Lies and liability. Dupes and duplicity. Assertions and near-certain litigation.

When is the asserting party (the identity provider, or IdP) liable for asserting (deliberately or inadvertently) what, upon closer inspection, turns out to be an untruth, and when is the relying party (the service provider, or SP) liable for not using standard verification mechanisms prior to relying upon that untruth?

When is an assertion, if not a lie, simply null and void, in terms of having exceeded its maximum time to live, as specified in trust agreement between IdP and SP? Or, if not null and void, out of its intended context, in terms of being relied upon for an application that the IdP and SP agreed is out of bounds? Or being misconstrued as implying a higher degree of assurance than warranted by the policies and practices of the IdP, as asserted between consenting lawyers at conception (of the trust agreement between the two organizations)?

Federations, built on contractually codified “trust relationships,” threaded back and forth by assertions and actions taken in response to those assertions, can easily crash in acrimony.

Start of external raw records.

formula  symmetry  measured  functional  remark  formation enthalpy [eV per atom]
monoclinic Ta<sub>2</sub>Ru<sub>2</sub>RhCo<sub>3</sub>  C2/m  -  HSE06  -  0.0
cubic CaMg<sub>3</sub>  Fm-3m  -  SCAN  -  0.0
hexagonal ordered Zr<sub>2</sub>NTe<sub>0.5</sub>Se<sub>0.5</sub>  P-6m2  -  MACE-MPA-0 (machine-learned potential)  -  -1.3
BaLa2Au  P4mm  -  AM05  -  -0.3
cubic W<sub>6</sub>AlGe  Pm-3  -  r2SCAN  -  0.0
trigonal Hf<sub>3</sub>MoSe<sub>5</sub>Te<sub>3</sub>  P3m1  -  LDA  doubtful: it includes the strain energy of another functional's geometry  -0.9
orthorhombic Ta<sub>2</sub>NbTiS<sub>8</sub>  Pmm2  -  r²SCAN+rVV10  -  -1.3
tetragonal Ti<sub>2</sub>NbZn<sub>3</sub>  P4/mmm  -  PBEsol  -  -0.2
VO2  Fm-3m  V2O4 (P21/c): formation enthalpy = -342 kcal/mol (298 K)  LDA  -  -2.4
orthorhombic Y<sub>2</sub>ZnAl  Amm2  -  LDA  doubtful: it includes the strain energy of another functional's geometry  -0.3
monoclinic ZnIn<sub>2</sub>SeS<sub>3</sub>  Cm  -  r²SCAN+D3(BJ)-ATM  doubtful: it includes the strain energy of another functional's geometry  -0.8
orthorhombic Mg<sub>2</sub>ZnO<sub>3</sub>  Cmc2<sub>1</sub>  -  PBEsol  -  -2.3
rhombohedral Lu<sub>5</sub>N<sub>4</sub>  R-3m  -  PET-OMAD-S (machine-learned potential)  doubtful: it includes the strain energy of another functional's geometry  -1.5
monoclinic VAu  P2<sub>1</sub>/m  -  HSE06  -  0.0
InTiAl2Sb4  I-4  -  r2SCAN  doubtful: the run may have ended in a false, metastable or unconverged electronic or spin state  -0.1
trigonal MgZn<sub>2</sub>SSe<sub>2</sub>  P3m1  -  RPA@r²SCAN  -  -1.0
monoclinic Ba<sub>2</sub>N<sub>2</sub>I  C2/c  -  PBEsol  -  -1.2
tetragonal LuScSe<sub>2</sub>  P4/mmm  -  r²SCAN+rVV10  -  -1.8
rhombohedral Lu<sub>2</sub>C<sub>3</sub>N<sub>6</sub>  R32  -  r²SCAN+SOC  -  -0.9
calcium gold nitride Ca2AuN  R3m  -  PET-MAD-S 1.6 (machine-learned potential)  -  -0.9
monoclinic Ga<sub>6</sub>P<sub>3</sub>NSb<sub>2</sub>  Cm  -  HSE06  -  -0.2
cubic ScLiZnAl  F-43m  -  LDA  -  -0.3
orthorhombic La<sub>2</sub>CuSi  Pmm2  -  HSE06  doubtful: it includes the strain energy of another functional's geometry  -0.4
LaHTeSe  Pm  -  RPA@r²SCAN  doubtful: it includes the strain energy of another functional's geometry  -1.1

First-principles data

Crystal  Case  Functional  Remark  Binding energy (positive if bound) relative to 2 separate atoms of interstitial F 3.8 Å into the amorphous SiO2 (Fermi level at the VBM of amorphous InGaZnO4) [eV]
O vacancy with 2 added F atoms near the amorphous SiO2/amorphous InGaZnO4 interface  depth in a-SiO2 = 0.3 Å, relative to interface 1  r2SCAN  one site in one model; a nearby site is lower; a lower state of another sort isn't counted; includes a wider rearrangement of the stack; not checked against measurements  3.90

crystal	space group	case	functional	remark	substitutional energy [eV]
Cu2ZnSiS4	Pmn21, no. 31	copper-site tin (Sn(Cu)), substitution level 1/8	HSE06	doubtful: it includes the strain energy of another functional's geometry	3.3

And liability can get muddied in the complexity of federated IdM environments. Add more assertions, messages, flows, and parties to a federation scenario, and you're effectively adding more legal nuance that a smart lawyer can swing to their client's advantage, wiggling out of any liability and shifting it to others in the federation.

Try explaining the intricacies of a multidomain SAML 2.0 federated SSO environment to a jury of your peers. It’s all just a mess of messages, after all. Are your federation agreements spelling out the precise choreography and content of assertions that constitute legal binding contracts among IdPs and SPs?

Do your lawyers truly understand any of this? Can they defend it effectively in a court of law?